[95]: Adam Duff, Esq., afterwards and for many years Sheriff of the county of Edinburgh, died on 17th May, 1840.—(1845.)
[96]: The Scotts of Scotstarvet, and other families of the name in Fife and elsewhere, claim no kindred with the great clan of the Border—and their armorial bearings are different.
[97]: Lord Byron writes to Mr. Moore, August 3, 1814: "Oh! I have had the most amusing letter from Hogg, the Ettrick Minstrel and Shepherd. I think very highly of him as a poet, but he and half of these Scotch and Lake troubadours are spoilt by living in little circles and petty coteries. London and the world is the only place to take the conceit out of a man—in the milling phrase. Scott, he says, is gone to the Orkneys in a gale of wind, during which wind, he affirms, the said Scott, he is sure, is not at his ease, to say the least of it. Lord! Lord! if these home-keeping minstrels had crossed your Atlantic or my Mediterranean, and tasted a little open boating in a white squall—or a gale in 'the Gut,'—or the Bay of Biscay, with no gale at all—how it would enliven and introduce them to a few of the sensations!—to say nothing of an illicit amour or two upon shore, in the way of Essay upon the Passions, beginning with simple adultery, and compounding it as they went along."—Life and Works, vol. iii. p. 102. Lord Byron, by the way, had written on July the 24th to Mr. Murray, "Waverley is the best and most interesting novel I have redde since—I don't know when," etc.—Ibid. p. 98.

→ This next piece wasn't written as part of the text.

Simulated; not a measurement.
{"formula": "GdCu2Si2", "space_group": "I4/mmm", "property": "surface energy and work function", "of": {"face": "(0 0 1)", "terminations": ["Gd, with Si at 1.18 Å beneath it as cut", "Si, with 2 Cu at 1.29 Å beneath it as cut"]}, "method": {"name": "r²SCAN on a slab", "program": "dft", "known_error": "In our r²SCAN tests on four faces of Fe and Ni, work functions were 0.25 to 1.0 eV too low, and Fe's mean surface energy matched measurement; other magnets' are untested."}, "notes": ["The slab was started in the crystal's magnetic order, and no other was tried at the face.", "The surface stress is rough: in our test on one face of a metal, it went from 0.8 to 1.9 N/m with the mesh and the thickness.", "The moments are sizes, for each element's outermost atoms, however deep those lie. Each is within a sphere whose radius is about 0.4 of its atom's shortest bond, so a change in that bond at the face changes the value by that alone.", "The cut breaks 25.1 Gd–Cu (3.18 Å), 25.1 Gd–Si (3.06 Å) and 6.3 Si–Si (2.36 Å) bonds per nm², for the two new faces together.", "The slab's two sides differ, so its energy and stress are their means, and any pair of numbers is in the order of the terminations.", "The slab is bare and stoichiometric. A learned potential (PET-OMat, with Tb for Gd) chose its cut and starting positions, from which r²SCAN relaxed it, with its middle held. A reconstruction may have been missed, and no other thickness was tried.", "The remaining notes are on the crystal's structure and ground state.", "r²SCAN can choose the wrong magnetic order in a metal."], "structure": {"cell": {"a": 3.991, "c": 9.901}, "sites": [["Gd", "2a", 0, 0, 0], ["Cu", "4d", 0, 0.5, 0.25], ["Si", "4e", 0, 0, 0.3807]], "relaxed_in": "r²SCAN", "starting_structure": "a calculated one from the Materials Project", "slab": {"atoms": 30, "thickness_A": 14.9, "surface_cell": {"a": 3.99, "b": 7.98, "gamma": 90.0}}}, "values": {"mean_surface_energy_J_per_m2": 1.99, "work_function_eV": [2.27, 4.81], "mean_tensile_surface_stress_averaged_over_directions_N_per_m": -0.4, "outer_atoms_move_out_from_slab_middle_A": [{"Gd": -0.32}, {"Si": -0.18}], "moment_within_spheres_of_topmost_atoms_μB": [{"Gd": 7.1}, {"Gd": 7.09}], "their_moment_within_spheres_in_the_crystal_μB": [{"Gd": 7.08}, {"Gd": 7.08}]}, "ground_state": {"method": "r²SCAN", "program": "dft", "energy_above_hull_meV_per_atom": 0, "magnetic_order": "antiferromagnetic"}, "notes_on_the_results": {"notes": ["Another cut of this face gives 1.94 J/m²."]}, "run_times": {"this_property": ["The learned potential PET-OMat, first guess at the structure, which DFT may not use (10 atoms): 7 s on 4 vCPUs (AMD EPYC).", "The learned potential PET-OMat, screening and relaxations of candidate slabs, 4 runs: from 32 s (at most 96 atoms, 1 face) to 99 s (at most 96 atoms, 12 faces) on 16 vCPUs, summing to 4.1 min.", "r²SCAN relaxation in a fixed cell, 5 runs (spin-polarised, cell with vacuum): from 33 s (30 atoms, 50 k-points, 4 steps) to 3.4 min (30 atoms, 50 k-points, 5 steps) on 16 vCPUs, summing to 11 min.", "r²SCAN single point, 9 runs (spin-polarised): from 33 s (10 atoms, 1,372 k-points) to 5.2 min (40 atoms, 84 k-points, cell with vacuum) on 16 vCPUs, summing to 21 min.", "Together these used 9.6 vCPU-hours.", "These runs were for 5 cuts of its faces together."]}}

[98]: Mr. Grieve was a man of cultivated mind and generous disposition, and a most kind and zealous friend of the Shepherd.
[99]: Major Riddell, the Duke's Chamberlain at Branksome Castle.
[100]: See letter to Mr. Morritt, ante, p. 120.
[101]: This alludes to some mummery in which David Hinves, of merry memory, wore a Caliban-like disguise. He lived more than forty years in the service of Mr. W. S. Rose, and died in it last year. Mr. Rose was of course extremely young when he first picked up Hinves—a bookbinder by trade, and a preacher among the Methodists. A sermon heard casually under a tree in the New Forest had such touches of good feeling and broad humor, that the young gentleman promoted him to be his valet on the spot. He was treated latterly more like a friend than a servant by his master, and by all his master's intimate friends. Scott presented him with a copy of all his works; and Coleridge gave him a corrected (or rather an altered) copy of Christabel, with this inscription on the flyleaf: "Dear Hinves,—Till this book is concluded, and with it 'Gundimore, a poem, by the same author,' accept of this corrected copy of Christabel as a small token of regard; yet such a testimonial as I would not pay to any one I did not esteem, though he were an emperor. Be assured I shall send you for your private library every work I have published (if there be any to be had) and whatever I shall publish. Keep steady to the FAITH. If the fountain-head be always full, the stream cannot be long empty. Yours sincerely,
S. T. Coleridge."
11th November, 1816—Muddeford.
Mr. Rose imagines that the warning, "keep steady to the faith," was given in allusion to Ugo Foscolo's "supposed license in religious opinions."—Rhymes (Brighton, 1837), p. 92.—(1839.)